Advanced Artificial Intelligence
Course CS687 Section 001
Prerequisites CS580
Instructor Sean Luke
Contact 415 S&T II, sean@cs.gmu.edu, 3-4169
Time and Place Robinson B111, Thursday 4:30-7:10 PM
Instructor Office Hours Thursdays 7:30-8:30 PM, Mondays 3-4PM
 

About the Course

This course will go in depth in a small number of advanced topics in Artificial Intelligence beyond those covered in CS580. These topics will extend existing knowledge about search, machine learning, reasoning, and situated action. Some topics are required; others may be negotiated with the class. Topics will include at a minimum planning, probabilistic reasoning, and (depending on the background of the class) reinforcement learning and evolutionary computation. Additional topics may include knowledge-based learning, natural language processing, vision, robotics, and advanced machine learning techniques.

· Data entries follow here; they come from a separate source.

Learned estimates of DFT results for real and hypothetical materials (not simulated directly):

When V4Zn2Cr3Fe11Rh2O32 (P-1, #2) is calculated with ML-r²SCAN+U, the estimated E_gap is 0.69 eV.
When Ra3Ta2VO9 (P-3m1, #164) is calculated with ML-r²SCAN+U, the conduction-band effective mass is 1.10 m0.
We ran ML-r²SCAN+rVV10 on glassy Si–N–O–H (58 at.% Si, 15 at.% N, 8 at.% O and 19 at.% H, ρ = 2.040 g/cm³) (remark: a learned potential made the glass) and found that its Young's modulus of elasticity is 76 GPa.
We ran ML-r²SCAN on NaCa4V3O12 (I-42d, #122) and found that its hole mass is 12.5 m0.
When amorphous Ge29Ga6Se55Te10 is calculated with ML-r²SCAN (remark: a learned potential made the glass), the low-frequency dielectric constant is 11.6.
When a (001)-oriented Fe3Ir2 surface (I4/mmm, #139) is calculated with ML-r²SCAN, the work function φ is 4.57 eV.
We ran ML-r²SCAN+rVV10 with HSE06 band edges on the BaMoO4(001)/AgScSe2(10-14) heterojunction and found that its valence band offset of BaMoO4 with respect to AgScSe2 is -3.87 eV.
When MgZnP4 (C2221) is calculated with ML-r²SCAN+rVV10, the bulk modulus B is 65 GPa.
When TiP4Pt10Rh7 (Pmc21) is calculated with ML-r²SCAN, the estimated E_gap is 0.00 eV.
When the In0.5Ga0.5As–Al0.0625Ga0.9375As0.625Sb0.375 heterointerface grown on GaAs(001) is calculated with ML-HSE06 + spin-orbit coupling (remark: this method failed a lab check), the conduction band offset of Al0.0625Ga0.9375As0.625Sb0.375 with respect to In0.5Ga0.5As is 0.52 eV.
When glassy silicon boron oxide (B/(Si+B) = 0.01) is calculated with ML-r²SCAN with HSE06's shift (remark: a learned potential made the glass; this method failed a lab check), the estimated Tauc bandgap E_g is 8.08 eV.
When Eu/Ge(111) is calculated with ML-r²SCAN, the specific interface energy γ_i is -2.12 J m-2.
When NaLi4AgRu2F12 (P21/c, #14) is calculated with ML-HSE, the estimated E_gap is 2.54 eV.
We ran ML-r²SCAN+rVV10 on glassy Ge–Te–Se (24 at.% Ge, 68 at.% Te and 8 at.% Se) (remark: a learned potential made the glass) and found that its mass density is 5.30 g cm⁻³.
When Zn2Te3Si8 (P63mc, #186) is calculated with ML-r²SCANh, the E_f is -0.06 eV per atom.
When CsSO2F (cesium fluorosulfite) (Pnma, #62) is calculated with ML-r²SCAN (remark: without LO-TO splitting), the highest phonon wavenumber at q = 0 (without LO–TO splitting) is 1218 cm⁻¹.
When Ba3Hf2Se7 (I4/mmm, #139) is calculated with ML-r²SCAN+rVV10, the shear modulus is 29.6 GPa.
When neutral V_Pt in ScPtAs (P-62m, #189) (Pt-rich regime) is calculated with ML-r²SCAN, the defect formation energy is 0.81 eV.
When AsUTe6 (Pm-3m) is calculated with ML-r²SCAN+rVV10, the shear modulus is 19.2 GPa.
We ran ML-r²SCAN+rVV10 on a learned potential's paths on K_i diffusion in K2SrCdP2 (P2, #3) (ion charge: 3, path: the easiest) and found that its E_m is 0.24 eV.
We ran ML-r²SCAN+rVV10 on monolayer MoSSe (Se side down) on Ti2CCl2 and found that its unrelaxed interfacial cleavage energy is 0.29 J m-2.
When Sc4RhIr (P4/mmm, #123) is calculated with ML-r²SCAN, the E_f is -0.72 eV per atom.
When glassy P–Te–Se (6 at.% P, 26 at.% Te and 68 at.% Se) is calculated with ML-r²SCAN with HSE06's shift (remark: a learned potential made the glass; this method failed a lab check), the estimated Tauc bandgap E_g is 0.96 eV.
When LaTaO4(100) on top of Y2SiO5(10-1) is calculated with ML-r²SCAN+rVV10 (remark: this method failed a lab check), the work of interfacial separation is 1.34 J m-2.
We ran ML-r²SCAN+rVV10 on ML WSe2 in contact with RuO2(110) and found that its unrelaxed interfacial cleavage energy is 0.42 J m-2.
We ran ML-r²SCAN on Ca2NbRh3Be12 (P6/mmm) and found that its electron-phonon resistivity at 300 K is 21.8 uOhm cm.
We ran ML-r²SCAN+rVV10 on Mg2Cr2S5 (P2/m, #10) (remark: without LO-TO splitting) and found that its highest phonon wavenumber at q = 0 (without LO–TO splitting) is 389 cm⁻¹.
When a (20-1)-oriented Ba2ScIn3BiO11 surface (C2/m, #12) is calculated with ML-r²SCAN, the Cl adsorption energy (r2SCAN) is -0.31 eV.
When a (10-10)-oriented Nb4GaC3 surface (P63/mmc, #194) is calculated with ML-r²SCAN, the work function φ is 3.82 eV.
When GaTa2N3 (P-3m1, #164) is calculated with ML-r²SCAN, the bulk modulus B is 233 GPa.
We ran ML-r²SCAN on Te in an hcp Co matrix (T = 500 K) and found that its ΔG_seg at grain boundaries is -0.78 eV.
We ran ML-HSE06 + spin-orbit coupling on the In0.8125Ga0.1875As–GaAs0.5Sb0.5 heterointerface grown on InP(110) (remark: this method failed a lab check) and found that its conduction band offset of GaAs0.5Sb0.5 with respect to In0.8125Ga0.1875As is 0.52 eV.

A fitted model's guesses for real and hypothetical materials

We ran ML-r2SCAN+rVV10 on a learned potential's paths on interstitial Te (Teᵢ) diffusion in CsTe₆U₂ (Amm2) (path: the easiest) and found that its migration energy ΔEm is 0.27 eV.
When Ba migration by the vacancy mechanism in Ba2As2O7 (Cmc21) (charge: 2, path: the easiest) is calculated with ML-HSE06 on a learned potential's paths, the migration energy ΔEm is 1.01 eV.
When vacancy-mediated Se self-diffusion in BaMnSe₃Zn (Cc) (ion charge: -2, path: the easiest) is calculated with ML-r2SCAN+rVV10 on a learned potential's paths, the migration energy ΔEm is 0.91 eV.
We ran ML-r2SCAN+U on a learned potential's paths on vacancy-mediated O self-diffusion in B₂Mn₂O₇ (Fd3̄m) (ion charge: -2, path: the easiest) and found that its migration energy ΔEm is 1.30 eV.
When interstitial Cd (Cdᵢ) diffusion in CdDy₃Hg₄ (P4/mmm) (path: the easiest) is calculated with ML-r2SCAN on a learned potential's paths, the migration energy ΔEm is 0.22 eV.
When vacancy-mediated Sc self-diffusion in InSc₃Se₆ (P2) (ion charge: 1, path: the easiest) is calculated with ML-HSE06 on a learned potential's paths, the migration energy ΔEm is 1.14 eV.
We ran ML-r2SCAN on a learned potential's paths on interstitial Tl (Tlᵢ) diffusion in TiTl₂ (Cmcm) (path: the easiest) and found that its migration energy ΔEm is 0.09 eV.
When N migration by the vacancy mechanism in CaScSn3N3 (P4/nmm) (path: the easiest) is calculated with ML-r2SCAN on a learned potential's paths, the migration energy ΔEm is 1.15 eV.
We ran ML-r2SCAN on a learned potential's paths on interstitial Zn (Znᵢ) diffusion in HgO₃Zn₂ (R3̄m) (ion charge: 2, path: the easiest) and found that its migration energy ΔEm is 0.51 eV.
We ran ML-HSE06 on a learned potential's paths on Be migration by the vacancy mechanism in MgBeTe2 (P1) (charge: 2, path: the easiest) and found that its migration energy ΔEm is 1.12 eV.
We ran ML-r2SCAN on a learned potential's paths on vacancy-mediated F self-diffusion in F₆GeZn (P2₁) (ion charge: -1, path: the easiest) and found that its migration energy ΔEm is 0.50 eV.
We ran ML-r2SCAN on a learned potential's paths on O migration by the vacancy mechanism in RuPt3O8 (Immm) (path: the easiest) and found that its migration energy ΔEm is 2.39 eV.
We ran ML-HSE06 on a learned potential's paths on interstitial Ba (Baᵢ) diffusion in monoclinic Ba₂CoO₇Si₂ (ion charge: 1, path: the easiest) and found that its migration energy ΔEm is 0.99 eV.
When interstitial Ge (Geᵢ) diffusion in Ge₇Ru₅ (I4mm) (path: the easiest) is calculated with ML-r2SCAN on a learned potential's paths, the migration energy ΔEm is 0.48 eV.
We ran ML-r2SCAN+rVV10 on a learned potential's paths on interstitial P (Pᵢ) diffusion in Al₃BP₄ (P4̄3m) (path: the easiest) and found that its migration energy ΔEm is 1.00 eV.
We ran ML-r2SCAN+U on a learned potential's paths on vacancy-mediated F self-diffusion in Al₆B₃FIn₃NaO₃₀Si₆ (R3m) (ion charge: -1, path: the easiest) and found that its migration energy ΔEm is 4.26 eV.
When interstitial Y (Yᵢ) diffusion in Y (Im3̄m) (path: the easiest) is calculated with ML-r2SCAN on a learned potential's paths, the migration energy ΔEm is 0.15 eV.
When vacancy-mediated Ta self-diffusion in AlO₆Sr₂Ta (P4/mmm) (ion charge: 2, path: the easiest) is calculated with ML-HSE06 on a learned potential's paths, the migration energy ΔEm is 3.67 eV.
We ran ML-HSE06 on a learned potential's paths on vacancy-mediated Cu self-diffusion in As₆BeCu₂S₁₂ (P4₂/mbc) (ion charge: 2, path: the easiest) and found that its migration energy ΔEm is 0.93 eV.
We ran ML-r2SCAN+rVV10 on a learned potential's paths on vacancy-mediated In self-diffusion in CuInS₅Zn₃ (P1) (ion charge: 2, path: the easiest) and found that its migration energy ΔEm is 1.31 eV.
We ran ML-HSE06 on a learned potential's paths on vacancy-mediated Sr self-diffusion in CuO₁₀Si₄Sr (P4/ncc) (ion charge: 2, path: the easiest) and found that its migration energy ΔEm is 2.79 eV.
When Ni migration by the interstitial mechanism in Ni3C (Pm-3m) (charge: 1, path: the easiest) is calculated with ML-r2SCAN on a learned potential's paths, the migration energy ΔEm is 0.68 eV.
We ran ML-r2SCAN on a learned potential's paths on Pt migration by the vacancy mechanism in NiPt3 (P63/mmc) (path: the easiest) and found that its migration energy ΔEm is 1.08 eV.
When interstitial Ag (Agᵢ) diffusion in AgInS₂ (R3̄m) (path: the easiest) is calculated with ML-r2SCAN on a learned potential's paths, the migration energy ΔEm is 0.08 eV.
We ran ML-HSE06 on a learned potential's paths on Au migration by the interstitial mechanism in AuVSi2O6 (C2/c) (charge: 1, path: the easiest) and found that its migration energy ΔEm is 0.60 eV.
We ran ML-HSE06 on a learned potential's paths on interstitial Mg (Mgᵢ) diffusion in chalcopyrite GeMgP₂ (ion charge: 2, path: the easiest) and found that its migration energy ΔEm is 0.45 eV.
We ran ML-r2SCAN+rVV10 on a learned potential's paths on vacancy-mediated Be self-diffusion in BeS₃Si (C222₁) (ion charge: 3, path: the easiest) and found that its migration energy ΔEm is 1.32 eV.
We ran ML-r2SCAN+rVV10 on a learned potential's paths on As migration by the interstitial mechanism in CaAl2As2 (R-3m) (path: the easiest) and found that its migration energy ΔEm is 0.72 eV.
We ran ML-r2SCAN on a learned potential's paths on vacancy-mediated Y self-diffusion in O₇PaY₃ (C222₁) (ion charge: 3, path: the easiest) and found that its migration energy ΔEm is 2.44 eV.
When vacancy-mediated Al self-diffusion in AgAl₂NaS₄ (Pc) (ion charge: 1, path: the easiest) is calculated with ML-HSE06 on a learned potential's paths, the migration energy ΔEm is 1.05 eV.
We ran ML-HSE06 on a learned potential's paths on Ga migration by the interstitial mechanism in Ga4SbAs3 (P-43m) (charge: 3, path: the easiest) and found that its migration energy ΔEm is 0.70 eV.
When interstitial Ba (Baᵢ) diffusion in Ba₃CaO₉Ta₂ (P6₃/mmc) (ion charge: 2, path: the easiest) is calculated with ML-r2SCAN on a learned potential's paths, the migration energy ΔEm is 0.53 eV.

Estimates from a network trained on simulations for materials that may not exist (not simulated directly):

Task: estimate the ML-r²SCAN+rVV10 result for a film of hexagonal Mg(0001) on hexagonal AlN(10-10) (remark: this method failed a lab check).
Answer: ideal work of separation (W_sep) 1.56 J/m2

Q: What does ML-r²SCAN+rVV10 give for P-6m2 WC(10-10) on P42/mnm GeO2(110) (remark: this method failed a lab check)?
A: The ideal work of separation (W_sep) is 0.85 J/m2.

Q: What does ML-r²SCAN+rVV10 give for a film of orthorhombic Hf3AlN(001) on NiAs-type RhTe(10-10) (remark: this method failed a lab check)?
A: The ideal work of separation (W_sep) is 2.78 J/m2.

Q: What does ML-r²SCAN+rVV10 give for a film of orthorhombic Pd2B(010) on orthorhombic Ag2SO4(001) (remark: this method failed a lab check)?
A: The ideal work of separation (W_sep) is 1.29 J/m2.

Q: What does ML-r²SCAN+rVV10 give for a film of hexagonal MoP(10-10) on cubic CdS(100), lattice match 2 (remark: this method failed a lab check)?
A: The ideal work of separation (W_sep) is 1.02 J/m2.

Q: What does ML-r²SCAN+rVV10 give for a film of trigonal HfS2(0001) on cubic ZrOS(110) (remark: this method failed a lab check)?
A: The ideal work of separation (W_sep) is 0.35 J/m2.

Task: estimate the ML-r²SCAN+rVV10 result for a film of hexagonal Re(0001) on rhombohedral Ga2O3(10-11) (remark: this method failed a lab check).
Answer: ideal work of separation (W_sep) 2.24 J/m2

Task: estimate the ML-r²SCAN+rVV10 result for Pm-3m MgPd(110) on R3m GeTe(11-20) (remark: this method failed a lab check).
Answer: ideal work of separation (W_sep) 1.39 J/m2

Task: estimate the ML-r²SCAN+rVV10 result for a film of β-BaB2O4(11-20) on hexagonal V2AlC(0001) (remark: this method failed a lab check).
Answer: ideal work of separation (W_sep) 1.50 J/m2

Task: estimate the ML-r²SCAN+rVV10 result for Cmcm ZrSi2(021) on R-3c AlF3(01-12) (remark: this method failed a lab check).
Answer: ideal work of separation (W_sep) 0.42 J/m2

Q: What does ML-r²SCAN+rVV10 give for a film of hexagonal Ti2AlC(0001) on tetragonal CuInSe2(101) (remark: this method failed a lab check)?
A: The ideal work of separation (W_sep) is 3.16 J/m2.

Q: What does ML-r²SCAN+rVV10 give for a film of hexagonal Ta2AlC(0001) on cubic GeTe(111) (remark: this method failed a lab check)?
A: The ideal work of separation (W_sep) is 2.77 J/m2.

Q: What does ML-r²SCAN+rVV10 give for Im-3m Ta(100) on P21/c As2Se3(010) (remark: this method failed a lab check)?
A: The ideal work of separation (W_sep) is 3.69 J/m2.

Task: estimate the ML-r²SCAN+rVV10 result for a film of orthorhombic P(010) on anosovite-type Ta3N5(110) (remark: this method failed a lab check).
Answer: ideal work of separation (W_sep) 0.50 J/m2

Task: estimate the ML-r²SCAN+rVV10 result for P63mc BeO(10-10) on F-43m InSb(100), fit 2 (remark: this method failed a lab check).
Answer: ideal work of separation (W_sep) 0.44 J/m2

Q: What does ML-r²SCAN+rVV10 give for a film of orthorhombic AlTaO4(001) on rhombohedral BaTiO3(11-20) (remark: this method failed a lab check)?
A: The ideal work of separation (W_sep) is 2.23 J/m2.

Q: What does ML-r²SCAN+rVV10 give for a film of tetragonal TiGa3(101) on orthorhombic RuAs2(101), lattice match 2 (remark: this method failed a lab check)?
A: The ideal work of separation (W_sep) is 2.89 J/m2.

Task: estimate the ML-r²SCAN+rVV10 result for a film of hexagonal PtSb(10-11) on tetragonal RbAlF4(001) (remark: this method failed a lab check).
Answer: ideal work of separation (W_sep) 0.22 J/m2

Q: What does ML-r²SCAN+rVV10 give for a film of hexagonal BN(0001) on hexagonal AlN(0001)B, lattice match 2 (remark: this method failed a lab check)?
A: The ideal work of separation (W_sep) is 0.65 J/m2.

Q: What does ML-r²SCAN+rVV10 give for a film of 413 MAX phase AlTi4N3(0001) on marcasite-type OsSb2(010) (remark: this method failed a lab check)?
A: The ideal work of separation (W_sep) is 3.26 J/m2.

Task: estimate the ML-r²SCAN+rVV10 result for a film of cubic ScPt3(100) on tetragonal PbF4(001) (remark: this method failed a lab check).
Answer: ideal work of separation (W_sep) 3.19 J/m2

Q: What does ML-r²SCAN+rVV10 give for a film of D0a Cu3Al(100) on monoclinic Te2O5(001) (remark: this method failed a lab check)?
A: The ideal work of separation (W_sep) is 1.56 J/m2.

Task: estimate the ML-r²SCAN+rVV10 result for a film of cubic NaBr(110) on tetragonal SnF4(001) (remark: this method failed a lab check).
Answer: ideal work of separation (W_sep) 0.22 J/m2

Task: estimate the ML-r²SCAN+rVV10 result for Im-3m Nb(110) on Cmcm BaZnOS(011), fit 2 (remark: this method failed a lab check).
Answer: ideal work of separation (W_sep) 1.83 J/m2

Any programming assignements, other than the final project, will be done in Common Lisp, the traditional exploratory programming language of AI. Based on experience in CS580, we assume students will be reasonably well versed in Lisp: however, some advanced topics may be covered (such as CLOS and macros).

Course Information

Data, homework, lecture notes, etc. for the course will be posted at the Course Home Page.

Textbooks

The required text is Artificial Intelligence: A Modern Approach by Stuart Russell and Peter Norvig, ISBN: 0131038052.
As we will be coding in Lisp, I very strongly recommend that you also obtain a text on basic Common Lisp. One good choice is ANSI Common Lisp by Paul Graham, ISBN: 0133708756.

Grading Policies

This course will consist of homework and projects, and two midterms. The breakdown will be approximately:

Homework25%
Project25%
Midterms25% Each

There will be no make-up tests for missed examinations. Late homework will be accepted but at a loss of 20% per day (homework later than 4 days). Late final projects must be negotiated with the instructor.

Cheating. This past semester we had seven incidents of plagarism in CS580. All seven incidents went to the honor court and received, at a minimum, a full grade drop (A->B, B->C, C->F). Moral of the story: this is not the course in which to press your luck.